WORK REQUEST » An exact copy of the lines from the one containing "14. TmMo2O7F (#13): DFT" to the end of the records below is required, and nothing else.

[DATA FOR ANALYSIS — start]

Computed values

1. Tl2AgAsCl6 (I4/m): r2SCAN+rVV10 volume 26.0 Å³ per atom
2. K2PuO3 (#12): r2SCAN+U volume 17.3 Å³ per atom
3. BiGaO3 (#26): DFT (r2SCAN) volume 12.9 Å³ per atom
4. Mg2HfPt3 (#164): DFT (r2SCAN) volume 16.6 Å³ per atom
5. Rb2Y2SnO6 (#12): DFT (r2SCAN) volume 17.7 Å³ per atom
6. Y5Ge2B8 (P4/mbm): DFT (r2SCAN) volume 14.3 Å³ per atom
7. Ta2FePd (#123): DFT (r2SCAN) volume 15.3 Å³ per atom
8. C6H11NO3S (#5): r2SCAN+rVV10 volume 9.2 Å³ per atom [observed: volume 9.61 Å³/atom (98 K, diffraction)]
9. Ba3Sr4Ag4 (#71): DFT (r2SCAN) volume 39.5 Å³ per atom
10. C10H6O2S2 (#14): r2SCAN+rVV10 volume 11.1 Å³ per atom [observed: volume 11.78 Å³/atom (173 K, diffraction)]
11. C18H20N2O6S2 (C2): r2SCAN+rVV10 volume 9.4 Å³ per atom [observed: volume 10.24 Å³/atom (293 K, diffraction)]
12. Rb3Nd2PmS6 (#12): r2SCAN+rVV10 volume 28.9 Å³ per atom
13. CsRb2Bi2Cl9 (#164): r2SCAN+rVV10 volume 32.2 Å³ per atom
14. TmMo2O7F (#13): DFT (r2SCAN) volume 14.1 Å³ per atom
15. RaSeCl (Immm): r2SCAN+rVV10 volume 36.1 Å³ per atom
16. Hf2Co4P3 (#189): DFT (r2SCAN) volume 12.5 Å³ per atom [observed: volume 12.67 Å³/atom (diffraction)]
17. Tl2TcI2Cl4 (#12): r2SCAN+rVV10 volume 29.8 Å³ per atom
18. CsCdGaF6 (Imma): DFT (r2SCAN) volume 16.8 Å³ per atom
19. Mg(ClO3)2·6H2O (#14): r2SCAN+rVV10 volume 9.9 Å³ per atom
20. LaCuSn (#194): DFT (r2SCAN) volume 25.2 Å³ per atom
21. C13H9CdNO4 (#15): r2SCAN+rVV10 volume 10.8 Å³ per atom
22. VCoGe (#216): DFT (r2SCAN) volume 13.6 Å³ per atom
23. Hg(AsF6)F (P21/c): r2SCAN+rVV10 volume 14.0 Å³ per atom [observed: volume 14.90 Å³/atom (150 K, diffraction)]
24. PrNHCl (#186): DFT (r2SCAN) volume 18.1 Å³ per atom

[DATA FOR ANALYSIS — finish]

EXERCISE RESPONSE »
14. TmMo2O7F (#13): DFT (r2SCAN) volume 14.1 Å³ per atom
15. RaSeCl (Immm): r2SCAN+rVV10 volume 36.1 Å³ per atom
16. Hf2Co4P3 (#189): DFT (r2SCAN) volume 12.5 Å³ per atom [observed: volume 12.67 Å³/atom (diffraction)]
17. Tl2TcI2Cl4 (#12): r2SCAN+rVV10 volume 29.8 Å³ per atom
18. CsCdGaF6 (Imma): DFT (r2SCAN) volume 16.8 Å³ per atom
19. Mg(ClO3)2·6H2O (#14): r2SCAN+rVV10 volume 9.9 Å³ per atom
20. LaCuSn (#194): DFT (r2SCAN) volume 25.2 Å³ per atom
21. C13H9CdNO4 (#15): r2SCAN+rVV10 volume 10.8 Å³ per atom
22. VCoGe (#216): DFT (r2SCAN) volume 13.6 Å³ per atom
23. Hg(AsF6)F (P21/c): r2SCAN+rVV10 volume 14.0 Å³ per atom [observed: volume 14.90 Å³/atom (150 K, diffraction)]
24. PrNHCl (#186): DFT (r2SCAN) volume 18.1 Å³ per atom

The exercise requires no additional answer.